Characterizations of pore and constituent particle populations in 7050-T7451 aluminum plate alloys

Although qualitative relationships between fatigue lives and the sizes of the microstructural features, such as pores and particles, are well known, the quantitative models are lacking because of the unavailability of the required detailed microstructural data. The purpose of this work was to obtain such data for the high porosity (HP) and reduced porosity (RP) variants of the aluminum 7050-T7451 thick-plate alloys. Both alloys had similar tensile and fracture properties, but the reduced porosity variant showed superior fatigue performance attributed to the smaller sizes of the fatigue crack initiating particles and pores.
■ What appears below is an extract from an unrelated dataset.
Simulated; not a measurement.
{"formula": "RbOsO3", "space_group": "P6_3/mmc", "property": "orbital make-up of the electronic states", "method": {"name": "r²SCAN, with Löwdin's projections of the states", "program": "our DFT code", "known_error": "In our tests on 61 crystals, our DFT code and VASP agreed within 0.05 eV on a centre and 1 point on a share nine times in ten, but another choice of orbitals often changes a share by 10 to 60% of itself, and typically moves a centre by 0.1 eV, or by 0.3 for an early metal's d and 0.7 for a metal's p."}, "notes": ["Our DFT code projects the states on free atoms' orbitals, made orthogonal by Löwdin's method, and our own script averages over energy, so counts and shares are approximate.", "A shell's centre is the mean energy of the middle 80% of its filled states, over all its element's atoms, and its marks are the means around their 10% and 90% points. Its count includes its share of the bonds, so a formally empty shell has one too.", "What a shell has below the lowest energy that is counted, as in the 2s bands of N, O and F, is left out, so its count can be short.", "Energies are from the valence-band top, and states are counted down to −12 eV, or −17 for Rb 4p. A shell may have gaps between its marks, so its centre is a mean and needn't be a level. Weight in a distant band can pull a mark far out, and the centre too.", "The shares of the highest filled and the lowest empty state are means over any states that are degenerate with them. Those within 0.3 eV can differ, since a flatter band nearby can outweigh that state.", "The rest of the states lies in shells that aren't named, such as most elements' outer s, or in no orbital, as between the atoms. Most metals' empty p shells aren't projected on, so their neighbours' counts and shares take in part of that weight.", "These states are calculated without spin–orbit coupling, which would split Os 5d and Rb 4p.", "The remaining notes are on the crystal's structure and ground state.", "With spin–orbit coupling a gap in r²SCAN is usually too narrow, so it needn't be nearer the real one than the gap without.", "The magnetic orders were compared without spin–orbit coupling, which is strong on Os, and can change which is lowest.", "r²SCAN can choose the wrong magnetic order, or give one to a crystal that really has none."], "caution": "The crystal's structure or ground state is in some doubt; see the notes after the results.", "values": {"filled_shells": {"Rb 4p": {"electrons_per_atom": 6.0, "centre_eV": -9.99, "lower_mark_eV": -10.1, "upper_mark_eV": -9.8}, "Os 5d": {"electrons_per_atom": 5.4, "centre_eV": -4.3, "lower_mark_eV": -7.1, "upper_mark_eV": -0.4}, "O 2p": {"electrons_per_atom": 4.9, "centre_eV": -3.76, "lower_mark_eV": -6.4, "upper_mark_eV": -1.5}}, "shares_within_0.3_eV_of_the_valence_band_top_percent": {"Os 5d": 51, "O 2p": 46, "the rest": 3}, "shares_within_0.3_eV_of_the_conduction_band_bottom_percent": {"Os 5d": 62, "O 2p": 35, "the rest": 3}, "shares_of_the_highest_filled_state_percent": {"O 2p": 51, "Os 5d": 47, "the rest": 2}, "shares_of_the_lowest_empty_state_percent": {"Os 5d": 57, "O 2p": 40, "the rest": 3}}, "structure": {"cell": {"a": 6.118, "c": 5.154}, "sites": [["Rb", "2c", "1/3", "2/3", 0.25], ["Os", "2a", 0, 0, 0], ["O", "6h", 0.8596, 0.7192, 0.25]], "relaxed_in": "r²SCAN", "starting_structure": "a calculated one from the Alexandria database"}, "ground_state": {"method": "r²SCAN", "program": "our DFT code", "energy_above_hull_meV_per_atom": 28, "magnetic_order": "antiferromagnetic"}, "notes_on_the_results": {"notes": ["The highest energy at which Rb 4p holds most of the states is −9.85 eV, and the next band begins 1.45 eV above that.", "The remaining notes are on the crystal's structure and ground state.", "Without a U, the gap in r²SCAN of a compound with moments on an open d shell can be several times too narrow."]}, "run_times": {"this_property": ["Our DFT code, r²SCAN single point with density of states (20 atoms, 90 k-points, 594-point k-mesh for the density of states, spin-polarised): 1.7 min on 16 vCPUs (Intel Xeon)."]}}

Those size differences, as well as the differences in the through-thickness size gradients, have been characterized in this work. The sizes, shapes, and orientations of particles and pores were analyzed first on the plane sections and then converted to the true three-dimensional (3-D) characteristics using the moment method. In the conversions, the particle and pore shapes have been assumed as triaxial ellipsoids and their size distributions as lognormal. The spatial distributions were quantified using the nearest neighbor spacing method. Results confirmed that the reduced porosity alloy had smaller particles and pores than the high porosity variant. The size distributions in the former were also more confined. In both alloys, the largest particles and pores were at the plate centers and the smallest at the surface. Their spatial distributions could be categorized as random with clusters.